Cambridge graduates enter a wide range of careers but making a difference tops their career wish lists. In this series, inspiring graduates from the last three years describe Cambridge, their current work and their determination to give back

Studying at Cambridge teaches you how to think on your feet and work under pressure

Charlotte Dixon
Charlotte Dixon (Churchill), BA (2014) Modern and Medieval Languages
Since graduating I’ve been working with the Department for International Development (DFID). I started on the one year Graduate Scheme, working in London, but in 2015 I went to Sierra Leone as part of the Ebola crisis response. My current role is Policy and Programme Manager at DFID Ethiopia.
I've only been in Ethiopia for four months, but I’m really enjoying it so far. Day-to-day life can be challenging at times but it’s definitely worth it. No day is ever the same, so I never know quite what to expect when I head to work in the morning. When I arrived, the security situation here was quite unstable, so I haven't been able to see much of the country yet, but travel restrictions have just been lifted so I’m looking forward to being able to explore a bit more.
What Cambridge did for me
I first heard about the DFID Graduate Scheme through the Cambridge Careers Service. After going along to a talk they had organised with alumni already working for DFID, I knew it was the career for me.
Studying at Cambridge has helped me because it teaches you how to think on your feet and work under pressure. I studied French, Spanish and a bit of Portuguese. I don’t use them in my day-to-day job, but the fact that I have studied languages in the past has definitely helped me to pick up Amharic (the official language of Ethiopia).
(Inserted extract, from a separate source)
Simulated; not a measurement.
{"material": "amorphous SiO₂/largely crystalline HfO₂ with an oxide layer of 50% Pa and 50% Ti, at 3.6×10¹⁴ cations/cm²", "family": "thinner and thicker dipole layers between amorphous silica and largely crystalline hafnia", "design": {"dopant": "Pa", "codopant": "Ti", "share": 50, "cations": 4}, "added_cations_1e14_per_cm2": {"Pa": 1.81, "Ti": 1.81}, "method": "Learned potentials made this structure. NEP89 quenched the two films, and PET-MAD relaxed them, and then, with every mass set to 25 u, melted the middle of the stack at 5000 K, held it at 3200 K for 4.5 ps, cooled it to 1400 K in 9 ps and then to 100 K, and relaxed it. r²SCAN at 500 eV (PAW, Γ point, dipole correction) then relaxed it for up to 12 steps, towards 0.12 eV/Å. Atoms tagged 0 stayed where the potentials put them, and those tagged 2 moved as one body. The undoped stacks' and crystalline oxides' values were calculated beforehand in the DFT code, with the same PAW files. A threshold shift is the vacuum step of a blank, which is the same stack with a layer of HfO₂, less this stack's. The blank's layer has as many cations as this one. What HSE06 adds to the blank is taken from a blank with eight. No cell was tested for whether bonds still join the silica to the hafnia.", "check_against_measurements": "At this dose the method failed its check. With La, Al and Y, mean shifts from the blank were 0.165 V off, where predicting no shift gives 0.166, though the three came out in the measured order. From the stack with no layer, which wasn't the check's zero, they were 0.05 V off. The measured values were interpolated or scaled from other doses, and the other elements and quantities are unchecked at this one. No measured shift was compared for Pa. Measured with Ti alone, in other stacks: about +0.25 V for 1 nm of its oxide (Maeng et al., Applied Physics Letters 96, 082905, 2010).", "limits": "There is no silicon channel, gate metal or fixed charge, and the layer was put at the interface by hand. The potentials have no explicit long-range electrostatics. PET-MAD's energies favour large dipoles more than r²SCAN's do, so it probably exaggerates differences between layers. The slab's free faces can set its gap. The melt's height is fixed by an assumed volume for each oxide, which the added thickness mostly repeats.", "note": "This is one small glass. Its step scatters from glass to glass by 0.6 to 1.2 V, depending on the layer, so only the mean of many is a prediction. A state's shares are as the DFT code divides it among the atoms, and another division would give other shares.", "zero_of_the_shifts": "The blank only adds HfO₂ to HfO₂, which should shift nothing, yet its vacuum step lies 0.21 ± 0.05 V from that of the stack with no layer, for an unknown cause. So the zero of these shifts is unsure by about that much, and those from the blank were mostly more negative than the measured ones. This layer's mean shift is negative from the blank and positive from the stack with no layer, so the calculation doesn't show which way it moves a threshold.", "threshold_shift_of_all_cells_V": {"mean": -0.113, "standard_error": 0.058, "cells": 128, "mean_from_the_stack_with_no_layer": 0.1}, "r2SCAN": {"vacuum_step_hafnia_less_silica_eV": -1.629, "slab_gap_eV": 3.152, "highest_filled_state_shares": {"O": 0.94, "Si": 0.0, "Hf": 0.05, "Pa": 0.0, "Ti": 0.0}, "lowest_empty_state_shares": {"O": 0.1, "Si": 0.0, "Hf": 0.01, "Pa": 0.88, "Ti": 0.01}, "threshold_shift_V": -0.742, "largest_force_left_eV_per_angstrom": 0.1, "dopants": {"Pa": {"effective_coordination_number": 5.38, "oxygen_bond_angstrom": 2.177, "share_of_its_oxygens_on_Si": 0.55, "share_of_its_oxygens_on_Hf": 0.64}, "Ti": {"effective_coordination_number": 3.99, "oxygen_bond_angstrom": 1.844, "share_of_its_oxygens_on_Si": 0.5, "share_of_its_oxygens_on_Hf": 0.5}}, "Si_O_Si_bridges": 41, "oxygens_on_one_Si": 14, "O_O_bonds": 0}, "structure_from_the_learned_potentials": {"cell_angstrom": [10.5, 10.5, 29.0], "elements": "O O Si O Si Si Si O O O O Si O O O O O O O Si O Si O Si O Si Si O O Si O Si O O O O O Si O O Si O Si Si O O Si O O O O Si Si O O O Si O Si O O O O O O O O Si O Si Si O O O O O Hf O O Hf Hf Hf O O Hf O O O O O Hf O O Hf Hf Hf Hf O O O O O Hf O Hf O O O Hf O O O O O O O Hf Hf Hf Hf Hf O Hf Hf O O O O O O Hf O O Hf O O O Hf O O Hf O O O O O Pa O O O O O Ti O Pa O Ti", "tags": "1010111001001001011010101001001001000011101110100000010011100111011000101121211111112112222112121211112112212112222211111121211111112111122111111111111111111", "positions_angstrom": [[3.767, 1.425, 10.33], [4.858, 1.587, 7.922], [5.019, 6.89, 9.753], [4.294, 5.002, 7.001], [5.555, 4.835, 11.659], [3.974, 2.054, 11.84], [6.228, 6.918, 13.865], [9.667, 4.363, 6.405], [8.791, 8.791, 8.548], [4.696, 1.09, 12.958], [9.619, 6.216, 8.068], [8.195, 3.984, 7.026], [4.543, 5.904, 10.934], [8.882, 0.385, 5.454], [7.023, 5.058, 6.67], [8.765, 0.341, 12.608], [2.601, 3.229, 6.189], [4.054, 9.185, 11.826], [7.545, 2.161, 10.803], [2.325, 1.642, 6.29], [1.779, 7.824, 11.71], [7.65, 1.052, 6.3], [9.858, 7.732, 12.886], [9.894, 7.629, 8.805], [5.911, 5.539, 13.078], [5.708, 5.776, 7.257], [1.197, 8.036, 6.529], [9.451, 3.954, 10.921], [0.794, 8.129, 8.126], [0.125, 5.529, 6.974], [5.89, 8.117, 10.299], [8.999, 10.402, 8.554], [2.305, 1.253, 7.893], [2.88, 8.114, 19.06], [0.942, 1.291, 5.547], [7.701, 0.554, 7.852], [5.988, 5.991, 8.845], [3.509, 1.893, 8.8], [6.575, 10.322, 11.33], [1.705, 10.326, 12.555], [5.035, 3.871, 15.504], [0.524, 9.231, 5.676], [5.654, 9.022, 11.604], [2.595, 8.968, 12.534], [0.026, 0.172, 14.685], [8.339, 3.732, 8.622], [10.05, 4.228, 12.398], [3.242, 3.494, 8.809], [4.696, 9.592, 7.366], [5.389, 7.23, 6.596], [7.774, 2.646, 6.247], [4.857, 0.524, 6.664], [4.173, 8.086, 7.273], [6.922, 4.63, 10.817], [3.883, 7.493, 8.767], [3.593, 0.827, 5.681], [8.04, 3.61, 10.24], [6.243, 8.211, 12.887], [0.348, 7.069, 11.764], [1.544, 5.079, 7.634], [6.196, 0.616, 5.766], [0.098, 7.673, 15.402], [5.338, 7.052, 15.193], [10.087, 7.303, 10.359], [0.556, 6.672, 5.908], [9.085, 0.287, 10.096], [0.679, 4.741, 15.16], [10.387, 0.167, 6.034], [2.803, 8.039, 6.413], [2.924, 4.26, 7.404], [7.982, 0.656, 11.236], [10.269, 0.291, 7.644], [4.864, 2.818, 20.334], [8.564, 0.957, 20.701], [6.055, 4.531, 21.723], [0.284, 4.919, 18.808], [1.78, 6.278, 22.699], [5.477, 7.975, 17.712], [3.668, 4.47, 14.899], [1.866, 6.262, 18.769], [9.498, 5.916, 15.019], [2.801, 1.096, 16.947], [6.054, 3.039, 14.557], [8.459, 8.09, 20.754], [9.465, 1.029, 22.477], [6.729, 4.056, 19.252], [2.912, 4.518, 19.13], [6.053, 1.031, 21.73], [8.251, 2.779, 22.824], [3.11, 8.029, 22.661], [6.943, 6.284, 21.104], [0.329, 7.711, 18.843], [2.122, 1.897, 15.014], [1.78, 9.775, 22.703], [3.997, 7.986, 20.807], [6.944, 2.78, 21.105], [1.267, 3.087, 19.124], [8.249, 6.273, 22.82], [7.346, 9.614, 19.046], [9.0, 4.78, 13.488], [7.7, 6.89, 14.612], [2.469, 9.911, 20.781], [9.467, 4.529, 22.464], [8.143, 8.146, 16.828], [5.932, 2.734, 18.01], [3.106, 1.027, 22.65], [0.029, 2.771, 21.761], [8.608, 5.399, 16.704], [6.944, 9.781, 21.108], [8.57, 4.488, 20.711], [2.536, 6.329, 20.854], [8.249, 9.775, 22.83], [0.028, 6.277, 21.764], [0.027, 9.775, 21.772], [6.053, 8.031, 21.731], [0.74, 4.524, 23.537], [4.058, 4.597, 20.849], [4.064, 1.036, 20.822], [5.497, 9.889, 18.027], [8.667, 4.428, 18.536], [6.663, 6.741, 16.715], [0.094, 2.796, 12.971], [9.466, 8.029, 22.473], [8.831, 8.159, 18.654], [3.108, 4.531, 22.649], [7.711, 6.409, 18.968], [1.593, 1.074, 18.646], [4.163, 0.994, 18.515], [7.189, 10.02, 14.68], [5.0, 6.307, 20.272], [1.99, 8.036, 15.802], [4.992, 9.733, 20.169], [0.74, 1.029, 23.546], [8.496, 1.067, 18.563], [6.632, 0.744, 16.975], [7.889, 2.79, 17.432], [5.785, 4.69, 16.692], [1.779, 2.776, 22.697], [0.739, 8.024, 23.544], [9.795, 2.59, 18.944], [1.327, 9.556, 18.996], [4.492, 2.515, 16.406], [1.967, 3.091, 17.204], [2.419, 2.61, 20.796], [6.675, 1.488, 19.374], [1.902, 9.664, 17.008], [5.704, 0.903, 14.842], [2.325, 6.419, 16.855], [4.812, 3.429, 11.778], [9.854, 10.041, 18.493], [2.509, 2.367, 12.417], [0.587, 5.494, 12.136], [2.072, 3.772, 15.504], [4.317, 10.319, 16.158], [9.17, 9.361, 14.168], [2.778, 8.442, 14.065], [1.253, 1.445, 13.356]]}, "structure_after_r2SCAN": {"cell_angstrom": [10.5, 10.5, 29.0], "elements": "O O Si O Si Si Si O O O O Si O O O O O O O Si O Si O Si O Si Si O O Si O Si O O O O O Si O O Si O Si Si O O Si O O O O Si Si O O O Si O Si O O O O O O O O Si O Si Si O O O O O Hf O O Hf Hf Hf O O Hf O O O O O Hf O O Hf Hf Hf Hf O O O O O Hf O Hf O O O Hf O O O O O O O Hf Hf Hf Hf Hf O Hf Hf O O O O O O Hf O O Hf O O O Hf O O Hf O O O O O Pa O O O O O Ti O Pa O Ti", "tags": "1010111001001001011010101001001001000011101110100000010011100111011000101121211111112112222112121211112112212112222211111121211111112111122111111111111111111", "positions_angstrom": [[3.824, 1.576, 10.372], [4.858, 1.587, 7.922], [5.081, 6.985, 9.727], [4.294, 5.002, 7.001], [5.703, 5.062, 11.696], [4.076, 2.295, 11.834], [6.317, 7.312, 13.774], [9.667, 4.363, 6.405], [8.791, 8.791, 8.548], [4.811, 1.352, 12.966], [9.619, 6.216, 8.068], [8.195, 3.984, 7.026], [4.654, 6.106, 10.999], [8.882, 0.385, 5.454], [7.023, 5.058, 6.67], [8.797, 0.386, 12.563], [2.601, 3.229, 6.189], [4.09, 9.416, 11.624], [7.699, 2.348, 10.906], [2.325, 1.642, 6.29], [1.793, 8.09, 11.686], [7.65, 1.052, 6.3], [9.946, 7.803, 12.959], [9.894, 7.629, 8.805], [6.081, 5.867, 13.076], [5.708, 5.776, 7.257], [1.197, 8.036, 6.529], [9.58, 4.161, 10.843], [0.794, 8.129, 8.126], [0.125, 5.529, 6.974], [5.946, 8.268, 10.17], [8.999, 10.402, 8.554], [2.305, 1.253, 7.893], [2.972, 8.97, 18.998], [0.942, 1.291, 5.547], [7.701, 0.554, 7.852], [5.988, 5.991, 8.845], [3.509, 1.893, 8.8], [6.593, 10.554, 11.122], [1.816, 10.707, 12.246], [5.111, 4.467, 15.386], [0.524, 9.231, 5.676], [5.686, 9.253, 11.42], [2.639, 9.305, 12.368], [0.381, 0.104, 14.542], [8.339, 3.732, 8.622], [10.138, 4.438, 12.333], [3.242, 3.494, 8.809], [4.696, 9.592, 7.366], [5.389, 7.23, 6.596], [7.774, 2.646, 6.247], [4.857, 0.524, 6.664], [4.173, 8.086, 7.273], [7.066, 4.828, 10.852], [3.883, 7.493, 8.767], [3.593, 0.827, 5.681], [8.138, 3.77, 10.247], [6.309, 8.547, 12.742], [0.416, 7.24, 11.768], [1.544, 5.079, 7.634], [6.196, 0.616, 5.766], [-0.029, 8.126, 15.38], [5.465, 7.515, 15.108], [10.105, 7.388, 10.378], [0.556, 6.672, 5.908], [9.128, 0.379, 10.064], [0.776, 5.243, 15.056], [10.387, 0.167, 6.034], [2.803, 8.039, 6.413], [2.924, 4.26, 7.404], [8.04, 0.798, 11.189], [10.269, 0.291, 7.644], [4.932, 3.656, 20.23], [8.65, 1.771, 20.629], [6.116, 5.378, 21.644], [0.374, 5.734, 18.65], [1.841, 7.124, 22.62], [5.645, 8.693, 17.627], [3.735, 5.008, 14.732], [1.936, 7.127, 18.623], [9.58, 6.295, 14.819], [2.889, 1.794, 16.93], [6.134, 3.577, 14.48], [8.517, 8.897, 20.665], [9.526, 1.875, 22.398], [6.823, 4.823, 19.148], [2.994, 5.383, 18.98], [6.114, 1.877, 21.651], [8.312, 3.625, 22.745], [3.17, 8.876, 22.582], [7.004, 7.13, 21.025], [0.379, 8.53, 18.865], [2.108, 2.299, 14.988], [1.841, 10.621, 22.624], [4.055, 8.81, 20.749], [7.004, 3.626, 21.026], [1.389, 3.928, 18.979], [8.31, 7.12, 22.741], [7.424, 10.399, 18.972], [9.067, 4.998, 13.406], [7.82, 7.437, 14.474], [2.546, 10.749, 20.726], [9.528, 5.376, 22.385], [8.246, 8.872, 16.677], [5.987, 3.467, 17.944], [3.166, 1.873, 22.571], [0.089, 3.617, 21.682], [8.637, 6.047, 16.572], [7.004, 10.627, 21.029], [8.632, 5.336, 20.628], [2.602, 7.158, 20.772], [8.31, 10.621, 22.751], [0.088, 7.123, 21.685], [0.088, 10.621, 21.694], [6.114, 8.877, 21.652], [0.801, 5.37, 23.458], [4.096, 5.435, 20.751], [4.131, 1.88, 20.739], [5.553, 10.595, 17.982], [8.767, 5.181, 18.443], [6.791, 7.401, 16.655], [0.16, 2.996, 12.93], [9.526, 8.876, 22.394], [8.893, 8.96, 18.561], [3.168, 5.377, 22.57], [7.797, 7.197, 18.831], [1.698, 1.883, 18.63], [4.281, 1.806, 18.473], [7.266, 10.522, 14.666], [5.071, 7.141, 20.19], [1.765, 8.97, 15.592], [5.064, 10.554, 20.103], [0.801, 1.876, 23.467], [8.594, 1.87, 18.517], [6.704, 1.443, 16.918], [7.972, 3.515, 17.374], [5.831, 5.289, 16.592], [1.84, 3.622, 22.618], [0.8, 8.87, 23.466], [9.914, 3.396, 18.873], [1.384, 10.364, 18.967], [4.569, 3.122, 16.271], [2.109, 3.809, 17.043], [2.498, 3.514, 20.71], [6.772, 2.27, 19.327], [1.93, 10.454, 16.987], [5.83, 1.475, 14.852], [2.286, 7.486, 16.74], [4.958, 3.648, 11.774], [9.921, 10.831, 18.375], [2.644, 2.7, 12.464], [0.726, 5.664, 12.114], [2.156, 4.217, 15.262], [4.405, 10.986, 16.168], [9.115, 9.563, 14.216], [2.822, 8.984, 13.949], [1.37, 1.678, 13.286]]}, "run_times": ["melt and quench of 2 cells with the learned potential PET-MAD, 64 runs (157 atoms): 2,881 to 5,072 s each on 4 vCPUs (AMD EPYC, Intel Xeon).", "r²SCAN relaxation, 128 runs (157 atoms): 194 to 1,286 s each on 16 vCPUs (AMD EPYC, Intel Xeon).", "HSE06 single point, 4 runs (157 atoms): 409 to 692 s each on 16 vCPUs (AMD EPYC)."]}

There are quite a lot of opportunities to use languages in international development - I hope to work in a French-speaking part of Africa in the future.
Outside of work, learning languages has definitely enriched my life, giving me a greater understanding of other cultures and, most importantly, giving me an excuse to travel to countries like Chile, Argentina, Colombia and Guatemala.
My motivation
I always knew that I didn’t want to pursue a conventional career in the corporate world - I wanted to do something that would make a difference. I also knew I wanted a career that would allow me to travel.
Applying to Cambridge
I was lucky that quite a few people I knew from my school were also applying to Cambridge, so it didn’t feel quite so daunting, but I still remember it being a long and stressful process. The college I went to, Churchill, had a really good mix of people which made it really easy to settle in.